## PROBLEM DESCRIPTION
Wherever the string "geometry" shows up in the records below, return that line.

○ ○ ○ ○

At the PET-OMat-S (machine-learned potential) level, tetragonal Cd7STe6 [I-4m2] shows a shear modulus (Hill average) of 14.18 GPa, a Young's modulus (Hill average) of 37.64 GPa, an elastic constant C11 of 59.28 GPa, an elastic constant C12 of 19.27 GPa, an elastic constant C13 of 30.59 GPa and an elastic constant C33 of 47.70 GPa.
According to PET-OMat-S (machine-learned potential), AlAs [Pa-3] has a shear modulus (Hill average) of 37.02 GPa, a Young's modulus (Hill average) of 93.13 GPa, an elastic constant C11 of 113.1 GPa, an elastic constant C12 of 39.62 GPa, an elastic constant C44 of 37.21 GPa and a Poisson's ratio (Hill average) of 0.258. Experiment gives AlAs (F-43m) a shear modulus of 42.4 GPa, a Young's modulus of 116 GPa and a Poisson's ratio of 0.27.
At the PET-OMat-S (machine-learned potential) level, rhombohedral Bi2GeSe4 [R-3m] shows a shear modulus (Hill average) of 10.89 GPa, a Young's modulus (Hill average) of 29.78 GPa, an elastic constant C11 of 64.85 GPa, an elastic constant C12 of 33.43 GPa, an elastic constant C13 of 28.98 GPa and an elastic constant C33 of 38.41 GPa.
At the PET-OMat-S (machine-learned potential) level, rhombohedral Cr2HfN5Ti2 [R-3m] (remark: not the ground state) shows a shear modulus (Hill average) of 144.9 GPa, a Young's modulus (Hill average) of 358.2 GPa, an elastic constant C11 of 450.6 GPa, an elastic constant C12 of 145.3 GPa, an elastic constant C13 of 135.1 GPa and an elastic constant C33 of 328.6 GPa.
At the SevenNet-l3i5 (machine-learned potential) level, tetragonal GeSi5V3 [I4mm] shows a shear modulus (Hill average) of 64.77 GPa, a Young's modulus (Hill average) of 174.2 GPa, an elastic constant C11 of 210.3 GPa, an elastic constant C12 of 175.4 GPa, an elastic constant C13 of 146.5 GPa and an elastic constant C33 of 348.5 GPa.
According to SevenNet-0 (machine-learned potential), Au2Cu7Sn3 [P3m1] has a shear modulus (Hill average) of 14.33 GPa, a Young's modulus (Hill average) of 40.80 GPa, an elastic constant C11 of 130.5 GPa, an elastic constant C12 of 102.3 GPa, an elastic constant C13 of 65.92 GPa and an elastic constant C33 of 98.10 GPa.
At the SevenNet-0 (machine-learned potential) level, trigonal Co8IrPt [P3m1] shows a shear modulus (Hill average) of 69.67 GPa, a Young's modulus (Hill average) of 189.4 GPa, an elastic constant C11 of 369.6 GPa, an elastic constant C12 of 235.0 GPa, an elastic constant C13 of 128.4 GPa and an elastic constant C33 of 326.3 GPa.
According to SevenNet-0 (machine-learned potential), hexagonal Mg2MoN4W [P-6m2] has a shear modulus (Hill average) of 74.79 GPa, a Young's modulus (Hill average) of 205.3 GPa, an elastic constant C11 of 393.5 GPa, an elastic constant C12 of 232.3 GPa, an elastic constant C13 of 180.8 GPa and an elastic constant C33 of 437.4 GPa.
At the GGA-PBEsol level, rhombohedral AsLaO3 [R3m] shows a shear modulus (Hill average) of 12.49 GPa, a Young's modulus (Hill average) of 34.70 GPa, an elastic constant C11 of 124.7 GPa, an elastic constant C12 of 93.82 GPa and an elastic constant C13 of 42.71 GPa.
According to r²SCAN, hexagonal MgSe2Zr [P63/mmc] has a shear modulus (Hill average) of 55.47 GPa, a Young's modulus (Hill average) of 138.3 GPa, an elastic constant C11 of 150.7 GPa, an elastic constant C12 of 47.85 GPa and an elastic constant C13 of 63.45 GPa.
At the EAM (force field) level, orthorhombic Fe3Pd3Pt2 [Pmmm] shows a shear modulus (Hill average) of 61.98 GPa, a Young's modulus (Hill average) of 169.3 GPa, a Poisson's ratio (Hill average) of 0.366, a longitudinal speed of sound in a polycrystal of 4.646 km/s, a transverse speed of sound in a polycrystal of 2.135 km/s and an elastic Debye temperature of 301.6 K.
According to EAM (force field), orthorhombic Co2Ni3Pd2 [Imm2] has a shear modulus (Hill average) of 53.63 GPa, a Young's modulus (Hill average) of 144.7 GPa, a Poisson's ratio (Hill average) of 0.349, a longitudinal speed of sound in a polycrystal of 4.857 km/s, a transverse speed of sound in a polycrystal of 2.341 km/s and an elastic Debye temperature of 339.5 K.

With HSE03, we obtain for a sheet of MnBiSbTe4 (R3m) (2 layers) a maximum atom-resolved spin moment of 4.422 μB.

Calculations on W substituting for Nb in Hf2NbN3 (P-3m1) (1 in 4) with revPBE (remark: doubtful: it includes the strain energy of another functional's geometry) yield an energy of substitution of 2.49 eV.

With r2SCAN, we obtain for the (11-20) surface of Al2PSb (R3m) (4.1 Å film) a specific surface energy of 0.55 J m⁻².

Calculations on the (111) surface of L12 MnPt3 (Pm-3m) (20.1 Å film) with MACE-MPA-0 (machine-learned potential) yield a specific surface energy of 1.69 J m⁻².

With optB88-vdW, we obtain for orthorhombic TaNb (Cmme) a density of states within about 0.2 eV of the Fermi energy of 1.462 states/eV per atom and an average Fermi velocity of 4.397 10⁵ m/s.

With LDA, we obtain for the (10-10) surface plane of 2H-SiC (H-passivated thin film, t = 10.7 Å) a conduction band minimum below the vacuum level of 2.46 eV.

With r2SCAN, we obtain for B2 RuAl a density of states within about 0.4 eV of the Fermi energy of 0.705 states/eV per atom.

With PBE, we obtain for the (100) surface of DyCoSi (Pnma) (3.5 Å film) a mean NN distance of 2.345 Å, an extent of the slab's atomic coordinates along the surface normal of 2.048 Å and a minimum nearest-neighbour distance of 2.273 Å.

Calculations on the (0 0 1) surface plane of cubic MnGe (P2_13) (d_slab = 9.5 Å) with PBE yield a mean NN distance of 2.452 Å, an extent of the slab's atomic coordinates along the surface normal of 8.166 Å and a minimum nearest-neighbour distance of 2.416 Å.

With PBE+D3, we obtain for a sheet of In2SeS (Cm) (2 layers) (remark: doubtful) a conduction band minimum below the vacuum level of 4.40 eV.

With LDA, we obtain for the (100) surface of HfZrAs4 (Pmn21) (3.6 Å film) a mean NN distance of 2.538 Å, an extent of the slab's atomic coordinates along the surface normal of 2.458 Å and a minimum nearest-neighbour distance of 2.469 Å.

Calculations on Si4C2SnGe (Pm) with PBE+D3(BJ) yield an effective mass of electrons of 0.33 m₀.

With PBEsol, we obtain for Hf2TiN3 (Immm) a unit cell dimension a of 3.128 Å, a length of lattice vector b of 4.417 Å, a c of 9.361 Å, a mass per unit volume of 11.48 g cm⁻³, a mean NN distance of 2.194 Å and a minimum nearest-neighbour distance of 2.193 Å.

With r2SCAN, we obtain for the (001) surface of cubic RbBH4 (F-43m) (17.4 Å film) an E_vac − E_VBM of 6.86 eV.

With r2SCAN, we obtain for Sc substituting for Ti in a sheet of TiSe2 (8.33% Sc) a thickness between the outermost atoms of 3.106 Å, a ⟨d⟩ from the doped site to its 6 NNs of 2.668 Å and a change in the in-plane area per atom of 0.910 %.

Calculations on the (0001) surface plane of trigonal SnO2 (P3_221) (d_slab = 8.5 Å) with r2SCAN yield an E_vac − E_VBM of 7.90 eV. Experiment gives SnO2 (P42/mnm) an ionisation energy of 8.6 eV.

With PBE+D3(BJ), we obtain for rhombohedral InSbTe3 (R3m) a volume per atom of 30.5 Å³/atom.

Calculations on LaTaO4 (Cmc21) with PET-OMAD-S (machine-learned potential) yield a volume per atom of 14.1 Å³/atom. Measurements on LaTaO4 (Cmc21) find a volume of 13.63 Å³/atom (diffraction).

Calculations on Sn4S6TeSe (Pm) with r2SCAN (remark: doubtful: the gap is so narrow that the bands may be inverted) yield an orientationally averaged effective hole mass (harmonic average) of 0.324 m₀.

With PBEsol, we obtain for Va_Ge^{0} in monoclinic Ti2SiGe (C2/m) (28-atom simulation cell, with respect to the elemental phases) (remark: doubtful: the cell's symmetry or starting geometry may have kept it from a lower structure) a formation enthalpy of 2.02 eV.

Calculations on Y4SbAsS3 (P-6m2) with PBEsol yield a volume per atom of 25.3 Å³/atom.

With LDA, we obtain for a vanadium substitutional on Te in rhombohedral TeSO6 (R-3) (1/4 substitution) a net spin magnetization integrated over the cell of 0.992 μB and a maximum atom-resolved spin moment of 0.064 μB.

With PBE+D3(BJ), we obtain for Va_Se^{0} in orthorhombic SiSe2 (Ibam) (48-site supercell) a mean radial displacement of the defect's first coordination shell (positive outward) of -0.047 Å and a greatest distance moved by any host atom of 0.359 Å.

Calculations on HfTiV2O8 (P1) with PBE yield a magnetic moment per atom of 0.17 Bohr magnetons per atom.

○ ○ ○ ○

## EXERCISE RESPONSE
Calculations on W substituting for Nb in Hf2NbN3 (P-3m1) (1 in 4) with revPBE (remark: doubtful: it includes the strain energy of another functional's geometry) yield an energy of substitution of 2.49 eV.
With PBEsol, we obtain for Va_Ge^{0} in monoclinic Ti2SiGe (C2/m) (28-atom simulation cell, with respect to the elemental phases) (remark: doubtful: the cell's symmetry or starting geometry may have kept it from a lower structure) a formation enthalpy of 2.02 eV.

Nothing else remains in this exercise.